Farmers and monks angered at the planned Myo Thar Industrial Park, a 10,000-acre industrial park project in Mandalay, Myanmar

[GBP Note:  This appears to be an eminent domain issue but developers should also develop good relationships with their neighbors as this will impact the ability to attract quality tenants.  The Mandalay Myotha Industrial Development website does has a section on Corporate Social Responsibility as well as other information about the project.]

New Industrial Park in Burma Draws Ire of Farmers, Monks

By | Monday, October 7, 2013

MYO THAR TOWNSHIP, Mandalay Division — Farmers, residents and monks living around the site of the planned Myo Thar Industrial Park project in Mandalay division are complaining about encroachment on farmland, unfair compensation and the threat posed by the project to a religious site.

The industrial park is planned for 10,000 acres of land which has been taken from farmers living in at least 13 surrounding villages, and includes about 60 acres of a Buddhist monastery.

“Since we are going to lose almost all our land, what will we do for our living?” asked Aye Thin, a farmer from Paedaw village, Nga Zun Township, who said she has lost  70 acres of farmland, and that 20 acres more is at risk from the development.
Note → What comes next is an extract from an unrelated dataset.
3.628, 5.388], [1.579, 6.356, 5.377], [-1.587, 6.354, 7.321], [1.59, 6.367, 7.322], [-0.002, 3.618, 7.342], [-1.58, 0.916, 7.36], [-3.145, 3.62, 7.362], [-6.306, 3.636, 7.35], [3.154, 3.643, 7.363], [0.007, 5.458, 7.95], [-4.737, 2.722, 8.008], [-3.138, 5.439, 8.017], [1.58, 2.732, 8.008], [6.271, 5.433, 8.021], [3.143, 5.466, 8.055], [-1.567, 2.72, 8.057], [0.055, 5.462, 9.787], [-3.117, 5.39, 9.899], [-4.799, 2.736, 9.884], [1.598, 2.77, 9.892], [-1.605, 8.099, 9.892], [3.134, 5.494, 9.948], [-1.54, 2.75, 9.963], [3.189, 3.642, 10.506], [-6.358, 3.661, 10.493], [-3.189, 3.59, 10.522], [1.552, 6.384, 10.6], [0.049, 3.681, 10.51], [-1.557, 6.296, 10.574], [-1.555, 0.905, 10.683], [-3.41, 2.413, 12.598], [0.305, 1.41, 12.493], [3.935, 3.956, 12.699], [-0.333, 5.249, 12.565], [1.237, 3.506, 13.349], [-2.617, 4.839, 13.379], [-5.818, 2.372, 13.291], [1.591, 5.83, 14.176], [-1.237, 3.094, 12.61], [-1.971, 0.718, 13.515], [-1.69, 7.178, 13.757], [0.279, 4.381, 17.746], [-1.96, 2.887, 14.582], [3.567, 4.108, 15.161], [0.35, 1.275, 15.06], [-2.939, 4.595, 15.79], [1.264, 3.506, 15.777], [-6.088, 2.018, 15.571], [-2.123, 0.982, 15.878], [1.868, 5.823, 16.562], [-2.047, 7.109, 16.603], [-1.027, 2.984, 16.596], [-5.218, 4.218, 16.542], [-2.806, 4.946, 18.333], [2.627, 3.72, 17.701], [-5.956, 2.01, 18.264], [-2.06, 0.678, 18.325], [-5.198, 4.416, 19.125], [-1.18, 2.961, 19.0], [-1.989, 7.245, 19.03], [1.852, 5.569, 18.972], [-0.127, 1.074, 20.149], [-3.57, 2.458, 19.835]]}, "structure_relaxed_in_r2scan": {"lattice_angstrom": [[6.291, 5.448, 0.0], [-7.864, 2.724, 0.0], [-1.873, 0.559, 33.388]], "species": ["H", "H", "H", "H", "H", "H", "H", "H", "H", "N", "H", "H", "La", "La", "La", "La", "N", "N", "N", "H", "Ga", "Ga", "Ga", "N", "N", "N", "N", "N", "N", "N", "Ga", "Ga", "Ga", "Ga", "Al", "Al", "Al", "Al", "Al", "Al", "Al", "N", "N", "N", "N", "N", "N", "N", "Ga", "Ga", "Ga", "Ga", "Ga", "Ga", "Ga", "N", "N", "N", "N", "N", "N", "N", "Al", "Al", "Al", "Al", "Al", "Al", "Al", "N", "N", "N", "N", "N", "N", "N", "Ga", "Ga", "Ga", "Ga", "Ga", "Ga", "Ga", "N", "N", "N", "N", "N", "N", "N", "Al", "Al", "Al", "Al", "Al", "Al", "Al", "N", "N", "N", "N", "N", "N", "N", "Ga", "Ga", "Ga", "Ga", "Ga", "Ga", "Ga", "N", "N", "N", "N", "N", "N", "N", "Al", "Al", "Al", "Al", "Al", "Al", "Al", "N", "N", "N", "N", "N", "N", "N", "La", "La", "La", "La", "H", "H", "H", "H", "H", "H", "H", "H", "H", "H", "H", "La", "La", "La", "La", "H", "H", "H", "H", "H", "H", "H", "H", "La", "La", "La", "La", "H", "H"], "cartesian_positions_angstrom": [[-2.913, 3.939, -19.565], [-2.084, 1.895, -18.277], [1.285, 4.564, -18.261], [1.281, 4.794, -13.492], [-1.409, 1.995, -16.037], [-2.487, 6.15, -13.5], [-5.51, 4.022, -15.654], [2.885, 3.002, -13.448], [-0.299, 6.577, -11.966], [-3.393, 3.73, -11.904], [3.869, 5.168, -12.012], [0.509, 2.204, -11.98], [1.491, 4.623, -10.982], [-2.813, 5.903, -11.024], [-5.434, 3.272, -10.879], [-1.95, 2.092, -11.023], [1.989, 6.8, -10.0], [2.981, 3.034, -9.962], [-0.607, 3.898, -9.883], [-0.837, 4.911, -9.721], [1.661, 6.382, -8.119], [3.14, 3.563, -8.098], [-0.096, 3.655, -7.991], [-7.884, 2.685, -7.178], [-1.576, 2.655, -7.248], [-4.726, 2.728, -7.272], [-3.126, 5.476, -7.293], [0.06, 5.481, -7.338], [3.162, 5.391, -7.359], [1.517, 2.78, -7.285], [-1.513, 0.79, -8.192], [-1.502, 6.431, -8.167], [-6.352, 3.658, -7.462], [-3.11, 3.643, -7.586], [-4.713, 2.696, -5.332], [-3.134, 5.478, -5.39], [-1.548, 2.689, -5.366], [0.01, 5.463, -5.451], [-0.041, -0.03, -5.328], [1.569, 2.789, -5.37], [3.148, 5.439, -5.466], [-6.295, 3.65, -4.831], [3.155, 3.641, -4.806], [-3.14, 3.631, -4.824], [-1.562, 6.339, -4.787], [-1.592, 0.893, -4.784], [-0.006, 3.648, -4.802], [1.582, 6.346, -4.812], [-6.291, 3.632, -2.846], [3.145, 3.632, -2.846], [-3.145, 3.632, -2.846], [-1.573, 6.356, -2.846], [-1.573, 0.908, -2.846], [0.0, 3.632, -2.846], [1.573, 6.356, -2.846], [-4.718, 2.724, -2.178], [-3.145, 5.448, -2.178], [-1.573, 2.724, -2.178], [0.0, 5.448, -2.178], [0.0, 0.0, -2.178], [1.573, 2.724, -2.178], [3.145, 5.448, -2.178], [-4.718, 2.724, -0.286], [-3.145, 5.448, -0.286], [-1.573, 2.724, -0.286], [0.0, 5.448, -0.286], [0.0, 0.0, -0.286], [1.573, 2.724, -0.286], [3.145, 5.448, -0.286], [-6.291, 3.632, 0.286], [3.145, 3.632, 0.286], [-3.145, 3.632, 0.286], [-1.573, 6.356, 0.286], [-1.573, 0.908, 0.286], [0.0, 3.632, 0.286], [1.573, 6.356, 0.286], [-6.291, 3.632, 2.252], [3.145, 3.632, 2.252], [-3.145, 3.632, 2.252], [-1.573, 6.356, 2.252], [-1.573, 0.908, 2.252], [0.0, 3.632, 2.252], [1.573, 6.356, 2.252], [-4.718, 2.724, 2.919], [-3.145, 5.448, 2.919], [-1.573, 2.724, 2.919], [0.0, 5.448, 2.919], [0.0, 0.0, 2.919], [1.573, 2.724, 2.919], [3.145, 5.448, 2.919], [-4.717, 2.727, 4.814], [-3.148, 5.445, 4.815], [-1.573, 2.723, 4.814], [0.002, 5.447, 4.814], [0.0, 0.003, 4.813], [1.575, 2.726, 4.817], [3.151, 5.447, 4.812], [-6.292, 3.634, 5.386], [3.15, 3.636, 5.395], [-3.143, 3.629, 5.394], [-1.575, 6.357, 5.371], [-1.572, 0.909, 5.394], [-0.002, 3.629, 5.384], [1.58, 6.358, 5.372], [-1.582, 6.353, 7.322], [1.595, 6.367, 7.324], [0.001, 3.618, 7.349], [-1.575, 0.918, 7.363], [-3.14, 3.622, 7.367], [-6.298, 3.64, 7.35], [3.157, 3.641, 7.368], [0.011, 5.459, 7.935], [-4.732, 2.724, 7.999], [-3.133, 5.439, 8.01], [1.583, 2.73, 8.004], [6.283, 5.435, 7.998], [3.148, 5.462, 8.034], [-1.566, 2.724, 8.047], [0.06, 5.469, 9.784], [-3.113, 5.397, 9.909], [-4.795, 2.735, 9.889], [1.59, 2.765, 9.908], [-1.595, 8.1, 9.88], [3.149, 5.497, 9.944], [-1.543, 2.747, 9.974], [3.185, 3.644, 10.496], [-6.351, 3.659, 10.495], [-3.189, 3.596, 10.509], [1.564, 6.378, 10.563], [0.044, 3.692, 10.488], [-1.542, 6.301, 10.529], [-1.538, 0.902, 10.613], [-3.495, 2.474, 12.658], [0.246, 1.325, 12.527], [3.759, 3.879, 12.741], [-0.366, 5.221, 12.58], [1.191, 3.416, 13.372], [-2.626, 4.86, 13.363], [-5.927, 2.238, 13.298], [1.682, 5.778, 13.991], [-1.271, 3.042, 12.609], [-2.056, 0.667, 13.498], [-1.842, 7.16, 13.804], [0.114, 4.542, 17.75], [-1.96, 2.8, 14.615], [3.46, 3.936, 15.228], [0.257, 1.223, 15.096], [-2.981, 4.547, 15.8], [1.088, 3.424, 15.924], [-6.149, 1.981, 15.647], [-2.188, 0.879, 15.876], [1.804, 5.79, 16.541], [-2.15, 7.059, 16.588], [-1.197, 3.015, 16.605], [-5.27, 4.21, 16.452], [-2.849, 4.838, 18.341], [2.624, 3.752, 17.708], [-6.077, 2.029, 18.265], [-2.062, 0.674, 18.36], [-5.341, 4.412, 19.19], [-1.241, 2.986, 19.03], [-2.114, 7.081, 19.068], [1.813, 5.616, 18.998], [0.17, 1.065, 19.962], [-3.654, 2.447, 19.86]]}}], "notes_on_the_results": {"notes": ["in all of its cells the two crystals have mixed, so the interface isn't abrupt: the barrier there is that of the mixed layer found, and not of the contact's own crystal and face, and the interface energy includes the heat of that reaction, as far as this thin cell and short search let it go", "the search could add or remove atoms at the chemical potentials given, as if from a reservoir, and the interface energy includes what that gained; had the two crystals been their only source, with pure elements left over or the alloy's proportions shifted, the same cells would give 0.74 J/m², or less if those elements reacted in turn"]}, "run_times": ["structure search with the learned potential PET-MAD, 3 runs (163 to 209 atoms): 1,084 to 1,222 s each on 16 vCPUs (AMD EPYC).", "r²SCAN relaxation in our DFT code, 2 runs (163 to 165 atoms): 144 to 157 s each on 16 vCPUs (AMD EPYC).", "r²SCAN single point in our DFT code (163 atoms): 312 s on 16 vCPUs (AMD EPYC).", "r²SCAN single point in our DFT code (165 atoms): 104 s on 16 vCPUs (AMD EPYC)."]}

“They said this project will give us job opportunities, but how can we earn enough for the living as we know only about planting crops.”

The project is being developed by Burmese company Royal Hi-Tech Group. The companies have begun demarcating the borders of the development using mechanical diggers. Some farmers say the diggers are encroaching on land that is not included in the announced project zone.

“They start digging on our land that is not being confiscated. We were told that this land is also in the project area, but actually we were not informed about that,” Aye Thin said.

“We pleaded to them not to dig, but they said we don’t have the power to order them. It seems we are going to lose every inch of our land.”

Farmers who are unable to show land ownership documents said they are forced to take 500,000 kyat, about US$520, as compensation for each acre of land. Others who have the document received 2 million kyat, about $2,080, per acre.

“Our land was owned and inherited from generation to generation, so how can we present the papers?” said Soe Nyunt from Nawarat village, who said he lost 20 acres of farmland, but was only compensated for 6 acres.

“However, no matter how much we get for compensation, we just want land to work on for we know nothing apart from farming.”